* About this task
Each line of the listing that includes the string "cell" needs to be located and copied.

====== Exercise inputs ======

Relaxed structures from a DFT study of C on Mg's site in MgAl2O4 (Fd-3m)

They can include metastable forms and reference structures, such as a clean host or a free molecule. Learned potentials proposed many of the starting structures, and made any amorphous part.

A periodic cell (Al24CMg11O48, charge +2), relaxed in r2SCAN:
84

======
====== Exercise inputs ======

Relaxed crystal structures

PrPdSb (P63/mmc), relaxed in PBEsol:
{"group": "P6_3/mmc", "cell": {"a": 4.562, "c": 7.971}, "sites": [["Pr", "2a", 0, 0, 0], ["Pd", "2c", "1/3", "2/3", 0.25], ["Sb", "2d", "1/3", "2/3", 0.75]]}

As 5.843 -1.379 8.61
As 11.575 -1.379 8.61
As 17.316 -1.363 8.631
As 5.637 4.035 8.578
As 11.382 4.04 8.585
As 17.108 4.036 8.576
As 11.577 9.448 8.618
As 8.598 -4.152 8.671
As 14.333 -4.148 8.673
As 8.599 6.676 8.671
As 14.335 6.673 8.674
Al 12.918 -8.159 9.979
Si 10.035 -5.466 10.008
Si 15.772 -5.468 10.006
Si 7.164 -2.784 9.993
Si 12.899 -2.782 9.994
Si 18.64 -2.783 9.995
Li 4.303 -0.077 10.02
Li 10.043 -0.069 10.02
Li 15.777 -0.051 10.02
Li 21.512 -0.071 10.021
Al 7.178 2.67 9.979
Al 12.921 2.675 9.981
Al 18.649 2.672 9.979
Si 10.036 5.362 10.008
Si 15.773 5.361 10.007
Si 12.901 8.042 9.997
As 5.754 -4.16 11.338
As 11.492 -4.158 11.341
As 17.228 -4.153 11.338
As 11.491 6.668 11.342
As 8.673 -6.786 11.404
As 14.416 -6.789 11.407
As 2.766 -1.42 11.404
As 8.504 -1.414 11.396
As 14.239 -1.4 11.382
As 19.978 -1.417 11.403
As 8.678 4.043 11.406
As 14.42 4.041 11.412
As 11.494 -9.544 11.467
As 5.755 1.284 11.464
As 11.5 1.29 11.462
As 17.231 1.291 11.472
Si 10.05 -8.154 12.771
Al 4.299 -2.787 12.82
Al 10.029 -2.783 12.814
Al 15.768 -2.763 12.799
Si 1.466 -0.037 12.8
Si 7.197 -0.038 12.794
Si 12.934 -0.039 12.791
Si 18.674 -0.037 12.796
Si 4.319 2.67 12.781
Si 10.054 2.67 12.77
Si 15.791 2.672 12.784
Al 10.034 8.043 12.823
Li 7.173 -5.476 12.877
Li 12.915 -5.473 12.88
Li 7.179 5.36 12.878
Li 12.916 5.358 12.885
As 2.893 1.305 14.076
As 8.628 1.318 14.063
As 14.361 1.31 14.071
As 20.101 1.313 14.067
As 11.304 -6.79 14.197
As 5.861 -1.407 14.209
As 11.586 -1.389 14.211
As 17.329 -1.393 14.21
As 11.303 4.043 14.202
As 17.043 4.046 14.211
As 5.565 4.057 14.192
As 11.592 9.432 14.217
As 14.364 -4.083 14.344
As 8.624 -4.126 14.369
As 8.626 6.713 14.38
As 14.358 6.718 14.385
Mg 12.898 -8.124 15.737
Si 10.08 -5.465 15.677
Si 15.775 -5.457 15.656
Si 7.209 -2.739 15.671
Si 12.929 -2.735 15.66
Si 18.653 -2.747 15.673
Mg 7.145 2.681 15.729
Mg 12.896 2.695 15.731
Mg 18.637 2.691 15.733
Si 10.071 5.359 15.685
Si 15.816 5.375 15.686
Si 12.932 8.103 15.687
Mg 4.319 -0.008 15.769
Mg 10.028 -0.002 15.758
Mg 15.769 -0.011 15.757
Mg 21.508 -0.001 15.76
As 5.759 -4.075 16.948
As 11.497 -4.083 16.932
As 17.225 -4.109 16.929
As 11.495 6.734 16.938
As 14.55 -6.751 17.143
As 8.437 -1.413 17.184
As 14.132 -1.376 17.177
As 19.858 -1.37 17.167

======

* Task output
A periodic cell (Al24CMg11O48, charge +2), relaxed in r2SCAN:
{"group": "P6_3/mmc", "cell": {"a": 4.562, "c": 7.971}, "sites": [["Pr", "2a", 0, 0, 0], ["Pd", "2c", "1/3", "2/3", 0.25], ["Sb", "2d", "1/3", "2/3", 0.75]]}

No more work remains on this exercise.